AUBURN – Councilors on Monday leaned toward doing away with the Auburn School Department’s rainy-day fund in favor of tax relief.
School officials are considering using $631,000 in unanticipated revenue left from the 2008-09 budget to help fund the 2009-10 budget.
The schools are also expecting $461,000 in federal stimulus money passed through from the state. That’s money that state officials have cut from the school department’s revenues in the form of curtailments – about $90,000 per month since January 2009.
City Manager Glenn Aho suggested that at least part of that money should be put aside to maintain a rainy-day fund.
“Some might be used to bring them back to even with the current budget, but the rest could be put back into the fund balance,” Aho said.
School officials and city councilors agreed to create a school fund balance in 2004. School officials used $575,000 last year to balance the budget.
Aho told councilors it made fiscal sense to have schools keep some money in reserve.
“It’s sound fiscal policy to have some fund balance, to protect against revenue losses down the road,” Aho said. “When the schools have their own fund balance, it creates less liability for the city.”
Councilors didn’t vote Tuesday, but leaned toward leaving the schools without a rainy-day fund.
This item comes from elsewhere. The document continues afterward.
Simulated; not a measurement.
{"formula": "Sr3In2Al2", "space_group": "C2/m", "property": "plasma frequency and Fermi velocity", "method": {"name": "r²SCAN", "program": "The DFT code and BoltzTraP2 26.3.1", "known_error": "In our tests on 28 metals, its plasma frequencies missed the measured ones by 13% in the median and were mostly too high, most of all in the magnets Fe and FeSn, at 1.7 and 2.6 times the measured."}, "notes": ["BoltzTraP2 interpolated the bands from 765 irreducible k-points. The sums over the Fermi surface are at 300 K, without spin–orbit coupling. The plasma frequency is Drude's, unscreened. All electrons are taken to have one mean free path λ, which isn't calculated. Correlations that make electrons heavier are left out."], "values": {"plasma_frequency_eV": 2.77, "rms_fermi_velocity_1e5_m_per_s": 4.85, "resistivity_times_mean_free_path_1e-16_ohm_m2": 32.9, "lowest_plasma_frequency_eV": 1.39, "highest_plasma_frequency_eV": 4.15, "resistivity_times_mean_free_path_along_best_axis_1e-16_ohm_m2": 15.6, "resistivity_times_mean_free_path_along_worst_axis_1e-16_ohm_m2": 107}, "structure": {"cell": {"a": 12.488, "b": 4.464, "c": 8.992, "beta": 115.06}, "sites": [["Sr", "2a", 0, 0, 0], ["Sr", "4i", 0.1919, 0, 0.6458], ["In", "4i", 0.4784, 0, 0.6637], ["Al", "4i", 0.3021, 0, 0.0642]], "relaxed_in": "r²SCAN", "starting_structure": "a calculated one from the Alexandria database"}, "ground_state": {"method": "r²SCAN", "program": "dft", "energy_above_hull_meV_per_atom": 24, "magnetic_order": "none"}, "notes_on_the_results": {"notes": ["The plasma frequency is 4.15 eV along b, 1.94 at 10° from the normal to the ab plane and 1.39 at 10° from a, with a root mean square of 2.77. On their own k-mesh, these sums have 0.40 states per eV and atom at the Fermi level.", "The resistivity times λ is 15.6 × 10⁻¹⁶ Ω m² along b, 56.6 at 11° from c and 107 at 11° from the normal to the bc plane, with a harmonic mean of 32.9."]}, "run_times": {"this_property": ["r²SCAN single point with band energies, 5 runs (7 atoms, 240 k-points): from 10 s (bands at 112 k-points) to 17 s (bands at 765 k-points) on 16 vCPUs (AMD EPYC), summing to 63 s.", "BoltzTraP2, band interpolation and Boltzmann transport, 3 runs (7 atoms, 5 bands): from 3 s (112 irreducible k-points) to 5 s (765 irreducible k-points) on 4 vCPUs (Intel Xeon), summing to 11 s.", "Together these used 18 vCPU-minutes."]}}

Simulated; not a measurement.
{"formula": "V2WO8", "space_group": "Cm", "property": "point defect", "of": {"defect": "interstitial H"}, "method": {"name": "r²SCAN supercell at one k-point, searched from several starting structures in PBEsol, corrected for its size, and set against HSE06's band edges", "program": "VASP 6.6.1, with our DFT code for the band edges and the permittivity, and pydefect 0.10.1 for the correction"}, "notes": ["Charges from +1 to −1 were calculated, in a supercell of 99 atoms whose images lie 11.0 Å apart. There, at one mean-value k-point, away from Γ, VASP relaxed ten defect structures with PBEsol, and then, with r²SCAN, the best at each charge that the defect held. A relaxation stops, often at its first step in the second functional, once it is predicted to gain under 4 meV more in the first or 8 meV in the second, and that gain is counted. One that runs out of steps may have up to 50 meV left. The size correction (after Kumagai and Oba) uses a static permittivity of 6 to 127 by axis.", "Only its likeliest places were calculated, so a lower one may have been missed. Only the nearest neighbours are listed, so longer bonds may be left out. In such a compound of V and W, HSE06's gap may be too wide as well as too narrow, and the levels' depths err with it. The edges' error also passes into the formation energies of charged states, and of those with a shallow or localised carrier.", "The remaining notes are on the crystal's structure and ground state.", "The gap in r²SCAN is typically 20 to 30% too narrow, by our tests."], "structure": {"cell": {"a": 18.967, "b": 3.665, "c": 4.107, "beta": 90.12}, "sites": [["V", "2a", 0, 0, 0], ["V", "2a", 0.3792, 0, 0.2066], ["W", "2a", 0.1899, 0, 0.0252], ["O", "2a", 0.0007, 0, 0.6158], ["O", "2a", 0.0908, 0, 0.0978], ["O", "2a", 0.1898, 0, 0.6052], ["O", "2a", 0.2884, 0, 0.1023], ["O", "2a", 0.3777, 0, 0.5907], ["O", "2a", 0.4806, 0, 0.0955], ["O", "2a", 0.6894, 0, 0.1147], ["O", "2a", 0.8981, 0, 0.112]], "relaxed_in": "r²SCAN", "starting_structure": "a calculated one from the Alexandria database"}, "values": {"host_band_gap_eV": 2.67, "stable_charges": [1, 0], "further_charges_may_be_stable": true, "transition_levels": [{"charges": "+1/0", "above_valence_band_eV": 2.44, "below_conduction_band_eV": 0.22, "kind": "electron localised at the defect"}], "formation_energy_with_fermi_level_at_valence_band_top_eV": {"+1": -2.26, "0": 0.18}, "formation_energy_with_fermi_level_in_mid_gap_eV": -0.93, "growth_for_these_energies": {"favours_the_defect": "most", "chemical_potentials_from_elements_at_0_K_eV": {"H": -0.86}, "in_equilibrium_with": ["the phases into which the crystal would decompose, in its place", "solid V₂O₅ from our own calculations", "solid H₂O from the Materials Project", "solid V₆O₁₃ from the Materials Project"]}, "unpaired_electrons": {"+1": 0, "0": 1}, "capture_of_a_carrier": {"charge_before": 0, "captures": "hole", "zero_phonon_line_eV": 2.44, "relaxation_energy_eV": 0.59, "mean_phonon_energy_meV": 81, "huang_rhys_factor": 7.3, "classical_barrier_to_nonradiative_capture_eV": 1.44, "emission_peak_if_radiative_eV": 1.85, "emission_width_at_300_K_eV": 0.54}}, "ground_state": {"method": "r²SCAN", "program": "our DFT code", "energy_above_hull_meV_per_atom": 25, "magnetic_order": "none"}, "notes_on_the_results": {"notes": ["Aligned by the mean electrostatic potential, HSE06's valence-band top lies 0.68 eV below r²SCAN's, and its conduction-band bottom 0.43 eV above r²SCAN's, whose gap is 1.55 eV with the supercell's settings. These values leave out spin–orbit coupling, which hardly changes the ground state's gap. Unless it is said below, a deep level stays put while those edges move, so its depth changes by that edge's shift.", "At the level (+1/0) the electron is localised on a single V (one with 6 O neighbours). Its energy is taken from the orbital that it fills, in the distorted cell with that orbital empty, since r²SCAN would spread it out, and moves with the conduction-band bottom from r²SCAN to HSE06. It isn't known whether the defect can turn negative, since no starting structure put a second electron into the first one's distortion.", "At a charge of +1, it has 1 O at 0.99 Å. At a charge of 0 the defect has the localised electron. 55% of its orbital is on one V, with 10% on one W and 8% on another V nearby. The first V's 6 bonds to O, of 1.60 to 2.54 Å, change by between −0.02 and +0.09 Å.", "These energies put the crystal 25 meV per atom above its competing phases of other formulas, which is within the functional's error, so it is taken as level with them, which narrows the chemical potentials' range or fixes them. From H₂ gas at 1000 K and 1 bar, whatever else that would form, H⁺ costs −2.41 eV with the Fermi level at the valence-band top.", "At a charge of 0 the defect can capture a hole from the valence-band top, which frees 2.44 eV. The atoms then move, by 1.7 amu^½ Å in mass-weighted distance, and give 0.59 eV to phonons, so the emission peaks at 1.85 eV. Of that relaxation, 0.29 eV is the correction for the cell's size, mostly for the ions' polarisation beyond it. The motion and its forces are only those within the cell. By the forces that set off that motion, the phonons' mean energy is 81 meV, and so the Huang–Rhys factor is 7.3. That makes the band 0.52 eV wide at half its height in the cold, and 0.54 eV at 300 K. The two states' parabolas cross 1.4 eV up, which is the classical barrier to capture without light. Any error in HSE06's gap passes into these energies. Stiff modes rule the phonons' mean energy, so the Huang–Rhys factor is a lower bound. The hole is taken from its band's edge, though by this method it first traps itself in this crystal, by 0.37 eV, which would lower the zero-phonon line by as much. In our tests in GaN, this method's emission peaks were 0.15 to 0.9 eV too low.", "H₂ and O₂ are taken as no richer than at 1000 K and 1 bar, and all else is at 0 K. Steam and hydrogen's other gaseous compounds are counted only as solids at 0 K, so in a crystal that hydrogen reduces easily the true formation energy is higher. With the Fermi level less than 2.26 eV above the valence-band top its energy is below zero, so it would form until it had pushed the Fermi level back."], "on_the_method": {"known_error": "This sort of defect wasn't checked systematically, but donors' levels deeper than 0.1 eV were 0.4 eV from measured ones on average, and anion vacancies' 0.6 eV; formation energies were 0.5 eV off for Schottky and Frenkel pairs, nearly all in halides, and a like calculation of neutral oxygen vacancies was 0.8 eV off."}}, "run_times": {"this_property": ["Our DFT code, r²SCAN single point (11 atoms, 60 k-points): 7 s on 4 vCPUs (AMD EPYC).", "Our DFT code, HSE06 single point with band energies (11 atoms, 64 k-points, bands at 5 k-points): 89 s on 16 vCPUs (AMD EPYC).", "Our DFT code, r²SCAN single point with band energies (11 atoms, 189 k-points, bands at 4 k-points): 16 s on 4 vCPUs (AMD EPYC).", "Our DFT code, r²SCAN DFPT Γ-point phonons, permittivity and Born charges with their ground state (11 atoms, 100 k-points, further k-points of its own for the field's response): 35 s on 16 vCPUs (AMD EPYC).", "Our DFT code, r²SCAN DFPT Γ-point phonons with their ground state (11 atoms, 432 k-points): 59 s on 16 vCPUs (AMD EPYC).", "pydefect, finite-size charge corrections, 15 runs: 2 to 4 s each on 4 vCPUs (Intel Xeon), summing to 43 s.", "Its runs, timed or not, include those on the perfect crystal, and any on an element, but not those behind its hull of competing phases."]}}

Councilor Ron Potvin suggested letting schools spend part of the $461,000 stimulus in their 2009-10 budget and using the rest to reduce property taxes.
“Part of the state’s effort to fund education is to reduce property taxes,” Potvin said.
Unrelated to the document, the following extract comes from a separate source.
"lowest_empty": -1.62}, "HSE06-D3(BJ)": {"highest_filled": -9.07, "lowest_empty": -1.45}}, "dipole_e_Å": -0.01}, {"state": "the arriving gas", "is": "a molecule of HCl", "lengths_Å": {"Cl113–H114": 1.28}, "stiff_vibrations_per_cm": [2979], "bonded_neighbours_Å": {"Cl113": "H114 1.28", "H114": "Cl113 1.28"}, "bader_charges_e": {"Cl113": -0.3, "H114": 0.3}, "homo_lumo_gap_eV": {"r²SCAN+rVV10": 7.79, "HSE06-D3(BJ)": 8.3}}, {"state": "the adsorbed complex", "is": "a minimum off the path, the lowest that was found with the gas whole, which may lie at another site", "energy_eV": -0.52, "lengths_Å": {"Cl113–H114": 1.33, "H114–O97": 1.65, "Cl113–H109": 2.41}, "stiff_vibrations_per_cm": [2244, 3783], "bonded_neighbours_Å": {"O97": "H101 0.97, Si73 1.65", "H109": "O105 0.96", "Cl113": "H114 1.33", "H114": "Cl113 1.33"}, "bader_charges_e": {"O97": -1.5, "H109": 0.67, "Cl113": -0.46, "H114": 0.44, "sum over the atoms from the gas": -0.01}, "gap_eV": {"r²SCAN+rVV10": 6.59, "HSE06-D3(BJ)": 7.64}, "dipole_e_Å": -0.07}, {"state": "the path's start", "is": "a minimum", "energy_eV": -1.52, "lengths_Å": {"Hf81–Cl113": 2.46, "O105–H114": 1.0, "Cl113–H114": 3.88, "Hf81–O105": 2.18}, "stiff_vibrations_per_cm": [1606, 2976, 3776], "bonded_neighbours_Å": {"Hf81": "O78 1.93, O85 1.93, O57 2.00, O105 2.18, Cl113 2.46", "O105": "H109 0.96, H114 1.00, Hf81 2.18", "Cl113": "Hf81 2.46", "H114": "O105 1.00"}, "bader_charges_e": {"Hf81": 2.62, "O105": -1.38, "Cl113": -0.71, "H114": 0.71, "sum over the atoms from the gas": -0.01}, "gap_eV": {"r²SCAN+rVV10": 6.11, "HSE06-D3(BJ)": 6.86}, "dipole_e_Å": 0.14}, {"state": "the saddle", "is": "a saddle", "energy_eV": -0.91, "lengths_Å": {"Hf81–Cl113": 2.38, "O105–H114": 0.97, "Cl113–H114": 3.44, "Hf81–O105": 3.48}, "angles_deg": {"H114–Cl113–Hf81": 75, "O105–Hf81–Cl113": 59, "Cl113–H114–O105": 59, "Hf81–O105–H114": 92}, "imaginary_wavenumber_per_cm": 89, "stiff_vibrations_per_cm": [1655, 3555, 3737], "bonded_neighbours_Å": {"Hf81": "O85 1.90, O78 1.93, O57 1.94, Cl113 2.38", "O105": "H109 0.97, H114 0.97", "Cl113": "Hf81 2.38", "H114": "O105 0.97"}, "bader_charges_e": {"Hf81": 2.56, "O105": -1.33, "Cl113": -0.67, "H114": 0.67}, "gap_eV": {"r²SCAN+rVV10": 6.16, "HSE06-D3(BJ)": 7.27}, "dipole_e_Å": -0.13}, {"state": "the path's end", "is": "a minimum", "energy_eV": -1.01, "lengths_Å": {"Hf81–Cl113": 2.36, "O105–H114": 0.97, "Cl113–H114": 3.17, "Hf81–O105": 4.43}, "stiff_vibrations_per_cm": [1661, 3615, 3808], "bonded_neighbours_Å": {"Hf81": "O85 1.91, O78 1.93, O57 1.93, Cl113 2.36", "O105": "H109 0.96, H114 0.97", "Cl113": "Hf81 2.36", "H114": "O105 0.97"}, "bader_charges_e": {"Hf81": 2.55, "O105": -1.28, "Cl113": -0.66, "H114": 0.65}, "gap_eV": {"r²SCAN+rVV10": 6.44, "HSE06-D3(BJ)": 7.53}, "dipole_e_Å": -0.03}, {"state": "the surface after the step", "is": "a minimum", "lengths_Å": {"Hf81–Cl113": 2.35}, "bonded_neighbours_Å": {"Hf81": "O85 1.92, O57 1.93, O78 1.93, Cl113 2.35", "Cl113": "Hf81 2.35"}, "bader_charges_e": {"Hf81": 2.55, "Cl113": -0.65}, "gap_eV": {"r²SCAN+rVV10": 6.61, "HSE06-D3(BJ)": 7.57}, "band_edges_from_the_vacuum_eV": {"r²SCAN+rVV10": {"highest_filled": -8.24, "lowest_empty": -1.63}, "HSE06-D3(BJ)": {"highest_filled": -9.03, "lowest_empty": -1.46}}, "dipole_e_Å": -0.08}, {"state": "the leaving gas", "is": "a molecule of H₂O", "lengths_Å": {"O105–H114": 0.96}, "stiff_vibrations_per_cm": [1629, 3778, 3881], "bonded_neighbours_Å": {"O105": "H109 0.96, H114 0.96", "H114": "O105 0.96"}, "bader_charges_e": {"O105": -1.24, "H114": 0.62}, "homo_lumo_gap_eV": {"r²SCAN+rVV10": 7.2, "HSE06-D3(BJ)": 7.96}}]}, "structures": {"about": "Positions in Å of the reacting groups and the atoms that hold them, with the vacuum along +z. The minima and saddles are r²SCAN+rVV10's.", "the path's start": "O57 5.15 11.03 11.78; O78 3.43 13.25 12.45; Hf81 4.91 12.33 13.27; O85 6.45 13.43 12.93; O105 4.95 10.50 14.47; H109 4.72 10.61 15.40; Cl113 4.27 13.11 15.51; H114 5.05 9.54 14.22", "the saddle": "O57 5.16 10.88 11.85; O78 3.41 13.17 12.51; Hf81 4.98 12.27 13.18; O85 6.42 13.48 12.85; O105 3.23 9.84 14.93; H109 3.79 10.26 15.61; Cl113 5.20 12.09 15.54; H114 3.78 9.12 14.56", "the path's end": "O57 5.14 10.92 11.74; O78 3.42 13.23 12.49; Hf81 4.98 12.28 13.09; O85 6.44 13.49 12.89; O105 2.60 9.26 15.29; H109 3.05 9.65 16.05; Cl113 4.95 11.53 15.33; H114 3.32 8.87 14.77"}, "notes_on_the_results": {"doubts": ["At the path's start Cl113–H114 parted already. No saddle was located for that, and one may lie higher."]}, "run_times": ["search for the step's paths with the learned potential PET-MAD and D3(BJ) (114 atoms): 3,825 s on 16 vCPUs (AMD EPYC).", "starts for a second search with the learned potential PET-MAD and D3(BJ) (114 atoms): 357 s on 8 vCPUs (AMD EPYC).", "searches for saddles and their ends with a learned potential, and not DFT (114 atoms): 53 s on one shared H100.", "single points on a second search's paths with the learned potential PET-MAD and D3(BJ) (114 atoms): 462 s on 4 vCPUs (AMD EPYC).", "search for the lowest product with the learned potential PET-MAD and D3(BJ) (114 atoms): 397 s on 16 vCPUs (AMD EPYC).", "first guesses at the step's saddles with the learned potential PET-MAD and D3(BJ) (114 atoms): 458 s on 16 vCPUs (AMD EPYC).", "relaxations with a learned potential, and not DFT (111 atoms): 14 s on one shared H100.", "checks of the proposed structures with the learned potential PET-MAD and D3(BJ) (114 atoms): 56 s on 8 vCPUs (AMD EPYC).", "single points of a molecule or a capped cluster in HSE06-D3(BJ), ωB97M-V, r²SCAN+rVV10, in a triple-zeta basis, in PySCF, 8 runs (2 to 11 atoms): 6 to 98 s each on 8 vCPUs (AMD EPYC, Intel Xeon)."]}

Councilors seemed to agree. Councilor Dan Herrick favored liquidating the school’s fund balance once and for all.
“This is just money that’s set aside and is just going to go right into the budget anyway,” Herrick said. “It’s just there so that they can intimidate city councilors to use it when the time is right. My suggestion is just let them use it now and just eliminate the fund. They’ll just end up using it next year anyway.”
Councilor Robert Hayes didn’t think it would help taxpayers much – but it would help students. Using $150,000 of that money to pay down property taxes would reduce the tax rate about seven cents, about $11.20 on an average home.
“Nothing gets my ire up more than when people point to some budget savings and pick it apart because it’s so small,” Potvin said. “That’s how we do it. We don’t have a silver bullet, a $5 million item that’s going to reduce the budget all at one. We have to do it 5 percent, 100 times.”
Councilors are scheduled to meet Wednesday for a quick meeting to sign the ballot warrant for the May 5 school bond referendum. They’re scheduled to continue reviewing the city’s budget afterward.
They’re scheduled to vote on the budget April 27.